I tried to replicate their demo text but it doesn't sound as good for some reason.

If anyone else wants to try:

> Kitten TTS is an open-source series of tiny and expressive text-to-speech models for on-device applications. Our smallest model is less than 25 megabytes.

Thanks, I was looking for that. While the reddit demo sounds ok, even though on a level we reached a couple of years ago, all TTS samples I tried were barley understandable at all

On PC it's a python dependency hell but someone managed to package it in self contained JS code that works offline once it loaded the model?
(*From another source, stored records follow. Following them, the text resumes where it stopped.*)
{"formula": "CaMnSO2", "sg": "P4/mmm", "case": "at a pressure of 6 GPa", "xc": "DFT-LDA", "a [Å]": 3.669, "unit-cell edge length c [Å]": 4.538, "volumetric mass density [g cm⁻³]": 4.323, "average nearest-neighbor distance [Å]": 2.074, "shortest Mn–neighbor distance in the first coordination shell [Å]": 1.835, "maximum distance from Mn to its first-shell neighbors [Å]": 1.835}
{"formula": "Zn2BiNbN4", "sg": "Pm", "xc": "DFT (PBEsol)", "computed lowest direct bandgap [eV]": 1.089}
{"formula": "bcc Fe", "sg": "Im-3m", "xc": "DFT (PBE)", "net magnetization [μB/atom]": 2.2, "experiment": "saturation moment per atom 2.22 μB (bulk)"}
{"formula": "Sn4S2TeSe", "sg": "Pm", "xc": "SevenNet-l3i5 (machine-learned potential)", "remark": "doubtful: it includes the strain energy of another functional's geometry", "ΔHf [eV atom⁻¹]": -0.4}
{"formula": "stannite CuZn2GaS4", "case": "under uniaxial strain of +2% in the [001] direction, other dimensions fixed", "xc": "HSE06+D3(BJ)", "computed lowest direct bandgap [eV]": 2.595}
{"formula": "Ag2InSn", "sg": "P3m1", "case": "+1.6% biaxial strain in the (0001) plane", "xc": "DFT (PBEsol)", "a [Å]": 3.193, "unit-cell edge length c [Å]": 19.32, "volumetric mass density [g cm⁻³]": 8.746, "average nearest-neighbor distance [Å]": 2.939, "shortest Sn–neighbor distance in the first coordination shell [Å]": 2.968, "maximum distance from Sn to its first-shell neighbors [Å]": 3.447}
{"formula": "NiIn4", "sg": "Ccce", "xc": "DFT (PBE)", "electronic density of states near the Fermi level (within about 0.4 eV) [states/eV per atom]": 0.497}
{"formula": "W2Sn2Se3Te5", "sg": "P3m1", "xc": "PET-OMat-S (machine-learned potential)", "remark": "doubtful: it includes the strain energy of another functional's geometry", "ΔHf [eV atom⁻¹]": -0.1}
{"formula": "SnGeO4", "sg": "F-43m", "xc": "PBEsol+U", "remark": "doubtful", "harmonic average of the effective mass of holes over crystal directions [m0]": 2.276}
{"formula": "Cs2AuSbBr6", "sg": "P4/mmm", "xc": "DFT (PBEsol)", "remark": "doubtful", "D(EF) [states/eV per atom]": 0.154}
{"formula": "Cd3Hg5S8", "sg": "P3m1", "xc": "PET-MAD-S 1.6 (machine-learned potential)", "mean atomic volume [Å³/atom]": 26}
{"formula": "CaMg2Bi2", "sg": "P-3m1", "case": "+1% biaxial strain in the (0001) plane, other dimensions held", "xc": "r2SCAN meta-GGA", "remark": "doubtful", "electron band mass [m0]": 0.07}
{"formula": "Pb4Sn3Se7", "sg": "R-3m", "case": "ordered R-3m structure with 29% unlike-atom pairs", "xc": "r2SCAN meta-GGA", "remark": "doubtful: it includes the strain energy of another functional's geometry", "ΔHf [eV atom⁻¹]": -0.6}
{"formula": "2H-silver gallium oxide", "sg": "P63/mmc", "xc": "DFT (PBE)", "remark": "without LO-TO splitting", "highest-frequency Γ mode without LO–TO splitting [cm⁻¹]": 652, "experiment": "AgGaO2 (3-layer polytype, R-3m): highest zone-centre phonon 674 cm⁻¹ (powder, Raman)"}
{"formula": "Y2Co2AlAs", "sg": "P4mm", "xc": "PET-OMat-S (machine-learned potential)", "Hill shear modulus [GPa]": 39.65, "isotropic Young's modulus in the Voigt–Reuss–Hill (VRH) scheme [GPa]": 99.51, "elastic stiffness constant C11 [GPa]": 119.2, "elastic stiffness constant C12 [GPa]": 17.10, "elastic stiffness constant C13 [GPa]": 60.44, "elastic stiffness constant C33 [GPa]": 101.1}
{"formula": "Ru2Co2Cu3Al7", "sg": "P4mm", "case": "at a pressure of 9 GPa", "xc": "DFT (PBE)", "electronic density of states near the Fermi level (within about 0.4 eV) [states/eV per atom]": 0.383, "spin polarization near the Fermi level [%]": 0.28}
{"formula": "MnFe2Ni3", "sg": "Pmma", "case": "under uniaxial strain of -0.75% in the [001] direction", "xc": "PET-OMat-S (machine-learned potential)", "mean atomic volume [Å³/atom]": 11}
{"formula": "Y3Sc2AlN6", "sg": "Cm", "case": "+1.6% biaxial strain in the (100) plane", "xc": "r2SCAN meta-GGA", "a [Å]": 14.49, "cell parameter along the b axis [Å]": 3.311, "unit-cell edge length c [Å]": 6.637, "volumetric mass density [g cm⁻³]": 5.003, "average nearest-neighbor distance [Å]": 2.232, "shortest Sc–neighbor distance in the first coordination shell [Å]": 2.209}
{"formula": "SrNb2O6", "sg": "P4/mmm", "case": "+2.25% biaxial strain in the (001) plane", "xc": "PET-OMat-S (machine-learned potential)", "energy relative to the unstrained structure [meV per atom]": 16.17, "avg. in-plane stress (+ = tension) [GPa]": 7.704}
{"formula": "La5LuO9", "sg": "P3m1", "xc": "DFT (PBE)", "ΔHf [eV atom⁻¹]": -3.4}
{"formula": "Ti7NbN8", "sg": "C2/m", "xc": "DFT (PBEsol)", "computed band-gap energy [eV]": 0.0}
{"formula": "GaAl3AsSb3", "sg": "Cm", "case": "-2% biaxial strain parallel to (100)", "xc": "DFT (PBEsol)", "electron band mass [m0]": 0.07}
{"formula": "PbRu3O8", "sg": "Cmmm", "case": "-1% biaxial strain parallel to (001)", "xc": "DFT (PBE)", "mean atomic volume [Å³/atom]": 12}
{"formula": "GeSiO4", "sg": "P21", "case": "under uniaxial strain of -3% in the [100] direction", "xc": "HSE06@PBE", "computed lowest direct bandgap [eV]": 6.116}
{"formula": "TaGe", "sg": "F-43m", "xc": "DFT (PBE)", "mean atomic volume [Å³/atom]": 25}
{"formula": "SnPSe3", "sg": "C2/m", "xc": "WC", "electron band mass [m0]": 0.20}
{"formula": "CdI2", "case": "sheet, +2% biaxial strain in its plane", "xc": "DFT (PBEsol)", "lowest ω_opt(Γ) (< 0 if imaginary) [cm⁻¹]": 51.03}
{"formula": "Ba2TiSnO6", "sg": "P4mm", "case": "-1% biaxial strain in the (001) plane", "xc": "rigid-ion Morse (force field)", "remark": "doubtful", "mean atomic volume [Å³/atom]": 13}
{"formula": "Ge2Si", "sg": "Imma", "xc": "r2SCAN meta-GGA", "electron band mass [m0]": 0.23}
{"formula": "Au3Cu", "sg": "Pm-3m", "case": "+1.5% biaxial strain in the (001) plane", "xc": "PET-OMat-S (machine-learned potential)", "lowest ω_opt(Γ) (< 0 if imaginary) [cm⁻¹]": 70.46}
{"formula": "MnVS4", "sg": "P-6m2", "xc": "PBE+D3(BJ)", "ΔHf [eV atom⁻¹]": -0.8}
{"formula": "SnSi3O8", "sg": "C2/m", "case": "at 6 GPa", "xc": "HSE06 hybrid DFT", "computed lowest direct bandgap [eV]": 5.607}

How is that done?

  • ONNXRuntime makes it fairly easy, you just need to provide a path to the ONNX file, give it inputs in the correct format, and use the outputs. The ONNXRuntime library handles the rest. You can see this in the main.js file: https://github.com/clowerweb/kitten-tts-web-demo/blob/main/m...

    Plus, Python software are dependency hell in general, while webpages have to be self-contained by their nature (thank god we no longer have Silverlight and Java applets...)

It feels like it doesn't handle punctuation well. I don't hear sentence boundaries and commas. It sounds like continuous stream of words.

yeah, this is just a preview model from an early checkpoint. the full model release will be next week which includes a 15M model and an 80M model, both of which will have much higher quality than this preview.

Using male voice 2 at 48kHz at 0.5x speed sounds a lot like Madeline's voice lines in Celeste. Seemed funny to me.

[flagged]

  • Not open source. "You will need internet connectivity to validate your AccessKey with Picovoice license servers ... If you wish to increase your limits, you can purchase a subscription plan." https://github.com/Picovoice/orca#accesskey

    • Going online is a dealbreaker but if you really need it you could use ghidra to fix that. I had tried to find a conversion of their model to onnx (making their proprietary pipeline useless) but failed.

      Hopefully open source will render them irrelevant in the future.